Svetlana Neretina1,Zachary Lawson1,Arin Preston1,Walker Tuff1,Robert Hughes1
University of Notre Dame1
Svetlana Neretina1,Zachary Lawson1,Arin Preston1,Walker Tuff1,Robert Hughes1
University of Notre Dame1
The subwavelength confinement of optical energy within the nanogap formed between adjacent plasmonic nanostructures leads to a multitude of fascinating properties that act as the foundation for new nanotechnologies. Here, we demonstrate a nanofabrication process for the assembly of substrate-based gold trimers with sub-5 nm air-filled vertical nanogaps. The stepwise process proceeds along a pathway that sees (i) the high-temperature vapor-phase assembly of standalone gold nanostructures, (ii) the formation of a conformal sacrificial oxide layer around each nanostructure using atomic layer deposition (ALD) where the role of the oxide is to precisely define the nanogap width, (iii) the glancing angle deposition (GLAD) of a gold-antimony bilayer that, when heated, assembles into a linear Au-oxide-Au-oxide-Au trimer as the sacrificial antimony layer is lost to sublimation, and (iv) an etching process that selectively removes the oxide to form air-filled vertical nanogaps.

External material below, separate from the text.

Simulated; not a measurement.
{"material": "amorphous Si₇₀Ta₂₅Al₅ oxide", "family": "silicate, aluminate and oxynitride glasses", "design": {"Al": 5, "Mg": 0, "Sr": 0, "La": 0, "Y": 0, "Sc": 0, "Ta": 25, "Ti": 0, "nitrogen": 0}, "nominal_atomic_percent": {"Si": 22.58, "Ta": 8.06, "Al": 1.61, "O": 67.74}, "method": "One small cell of this glass, which a learned potential quenched from the melt. r²SCAN in the DFT code relaxed the atoms without spin, in a cell whose volume the potential had set, and HSE06 was run on the result. A gap lies between a cell's highest filled and lowest empty levels at Γ, so tail and defect states count. The formation energy is from the elements' crystals and O₂ and N₂ molecules, with no correction. The quench is many orders of magnitude faster than any real melt's, and the glass has no hydrogen or pores, so a deposited film may be denser or lighter. This composition may crystallise or unmix when it is really melted.", "check_against_measurements": "None of these values has been checked against measurements.", "atoms_in_the_cell": {"Al": 1, "O": 55, "Si": 18, "Ta": 7}, "shows_crystalline_order": false, "formation_energy_ev_per_atom": -2.93, "r2scan_gap_ev": 4.331, "hse06_gap_ev": 5.467, "relaxation": {"converged": true, "steps": 7, "energy_change_ev": -0.149, "largest_force_left_ev_per_angstrom": 0.045}, "structure_from_the_learned_potential": {"cubic_cell_side_angstrom": 10.877, "positions_angstrom": {"Al": [[9.247, 1.021, 5.022]], "O": [[7.704, 4.589, 0.184], [6.055, 5.141, 5.354], [3.901, 10.438, 3.61], [0.113, 9.846, 0.828], [1.65, 3.56, 2.631], [8.783, 0.778, 0.104], [10.648, 7.677, 8.942], [8.284, 10.792, 5.959], [2.13, 9.25, 2.201], [4.292, 0.302, 8.913], [6.304, 10.454, 4.383], [5.291, 4.757, 9.972], [9.984, 3.409, 1.845], [6.709, 8.167, 10.177], [1.855, 6.132, 8.236], [6.114, 2.898, 3.809], [8.415, 6.956, 1.526], [10.751, 9.164, 6.812], [7.915, 4.75, 2.903], [1.476, 7.547, 0.27], [3.53, 5.761, 6.184], [5.897, 2.314, 9.102], [2.168, 2.137, 0.52], [4.447, 8.675, 8.727], [5.805, 0.812, 2.141], [10.096, 5.629, 10.574], [9.569, 10.142, 8.967], [5.847, 6.21, 1.2], [5.674, 3.413, 1.275], [8.897, 1.761, 8.581], [2.497, 9.771, 10.326], [6.977, 10.827, 9.077], [3.824, 2.341, 2.675], [9.523, 0.48, 3.333], [5.911, 0.848, 6.821], [2.273, 10.031, 7.648], [8.884, 5.273, 5.454], [3.378, 3.077, 9.238], [2.163, 7.903, 6.224], [4.989, 4.043, 7.447], [1.561, 4.573, 10.376], [5.773, 6.533, 7.549], [1.71, 0.866, 2.835], [5.651, 8.998, 2.214], [6.19, 9.217, 6.667], [1.619, 10.02, 4.888], [10.815, 3.771, 4.487], [10.38, 3.973, 7.149], [8.275, 8.174, 7.894], [8.148, 9.43, 1.573], [10.631, 1.252, 6.189], [8.419, 2.577, 5.113], [10.725, 5.637, 2.527], [0.927, 2.294, 9.074], [0.771, 5.796, 5.857]], "Si": [[1.455, 9.337, 6.387], [5.406, 2.382, 2.475], [3.341, 9.86, 8.9], [6.707, 10.576, 5.933], [8.515, 0.403, 9.418], [2.307, 10.334, 3.425], [2.013, 3.067, 10.069], [5.735, 0.854, 8.444], [2.084, 6.361, 6.642], [9.784, 8.761, 8.094], [4.875, 3.569, 8.968], [2.335, 2.203, 2.139], [0.167, 4.084, 2.903], [5.413, 10.38, 3.056], [5.061, 5.395, 6.597], [10.393, 4.778, 5.698], [1.594, 9.132, 0.666], [6.123, 4.754, 0.489]], "Ta": [[7.471, 4.101, 4.551], [9.452, 10.669, 1.583], [6.312, 8.168, 8.228], [9.144, 5.175, 1.339], [0.807, 6.335, 9.872], [6.834, 7.901, 1.138], [10.493, 2.229, 7.729]]}}, "structure_relaxed_by_dft": {"cubic_cell_side_angstrom": 10.877, "positions_angstrom": {"Al": [[9.247, 1.019, 5.001]], "O": [[7.687, 4.572, 0.216], [6.045, 5.163, 5.354], [3.892, 10.439, 3.597], [0.124, 9.865, 0.798], [1.644, 3.581, 2.588], [8.79, 0.815, 0.097], [10.655, 7.727, 8.987], [8.295, 10.786, 5.959], [2.133, 9.247, 2.195], [4.287, 0.308, 8.901], [6.286, 10.46, 4.415], [5.28, 4.76, 9.999], [9.983, 3.407, 1.818], [6.733, 8.125, 10.205], [1.82, 6.177, 8.229], [6.106, 2.891, 3.833], [8.385, 6.945, 1.579], [10.765, 9.168, 6.826], [7.926, 4.726, 2.921], [1.48, 7.532, 0.281], [3.525, 5.766, 6.21], [5.892, 2.323, 9.116], [2.14, 2.128, 0.504], [4.474, 8.668, 8.748], [5.813, 0.815, 2.17], [10.071, 5.653, 10.578], [9.585, 10.185, 8.959], [5.841, 6.206, 1.204], [5.639, 3.409, 1.297], [8.874, 1.782, 8.553], [2.509, 9.75, 10.32], [6.98, 10.84, 9.093], [3.801, 2.3, 2.669], [9.529, 0.482, 3.3], [5.946, 0.878, 6.841], [2.298, 9.996, 7.638], [8.894, 5.252, 5.456], [3.384, 3.067, 9.248], [2.161, 7.899, 6.186], [4.999, 4.063, 7.466], [1.517, 4.553, 10.321], [5.788, 6.547, 7.544], [1.68, 0.859, 2.814], [5.696, 9.013, 2.223], [6.198, 9.243, 6.716], [1.614, 10.03, 4.881], [10.818, 3.754, 4.463], [10.411, 3.951, 7.118], [8.283, 8.2, 7.924], [8.193, 9.431, 1.548], [10.648, 1.241, 6.18], [8.421, 2.567, 5.11], [10.679, 5.633, 2.552], [0.962, 2.234, 9.013], [0.779, 5.778, 5.842]], "Si": [[1.462, 9.328, 6.377], [5.392, 2.373, 2.507], [3.357, 9.848, 8.894], [6.715, 10.595, 5.955], [8.518, 0.433, 9.412], [2.301, 10.34, 3.416], [1.993, 3.039, 10.041], [5.734, 0.868, 8.452], [2.07, 6.364, 6.635], [9.793, 8.786, 8.11], [4.877, 3.579, 8.986], [2.313, 2.204, 2.124], [0.158, 4.086, 2.885], [5.419, 10.384, 3.07], [5.059, 5.405, 6.591], [10.403, 4.771, 5.66], [1.597, 9.126, 0.662], [6.113, 4.733, 0.515]], "Ta": [[7.471, 4.099, 4.564], [9.462, 10.68, 1.56], [6.327, 8.167, 8.241], [9.15, 5.161, 1.333], [0.789, 6.337, 9.875], [6.824, 7.859, 1.159], [10.487, 2.22, 7.705]]}}, "run_times": ["a learned potential's quench at 7 K/ps in LAMMPS, 4 melts to a run, 4 runs (397 to 403 atoms): 2,858 to 3,637 s each on 4 vCPUs (AMD EPYC).", "a learned potential's quench of 6 small cells in LAMMPS (81 atoms): 320 s on 4 vCPUs (AMD EPYC).", "r²SCAN relaxation, 6 runs (80 to 81 atoms): 40 to 104 s each on 16 vCPUs (Intel Xeon).", "r²SCAN single point, 6 runs (80 to 81 atoms): 9 to 24 s each on 16 vCPUs (Intel Xeon).", "HSE06 single point, 6 runs (80 to 81 atoms): 24 to 30 s each on 16 vCPUs (Intel Xeon)."]}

The trimers show a high degree of alignment that leads to a polarization dependent extinction spectrum. The work advances the possibility of using low-cost, high-throughput, and scalable vapor-phase techniques to form plasmonic nanostructures separated by nanogaps and, in doing so, provides the building blocks needed to enable on-chip plasmonic devices.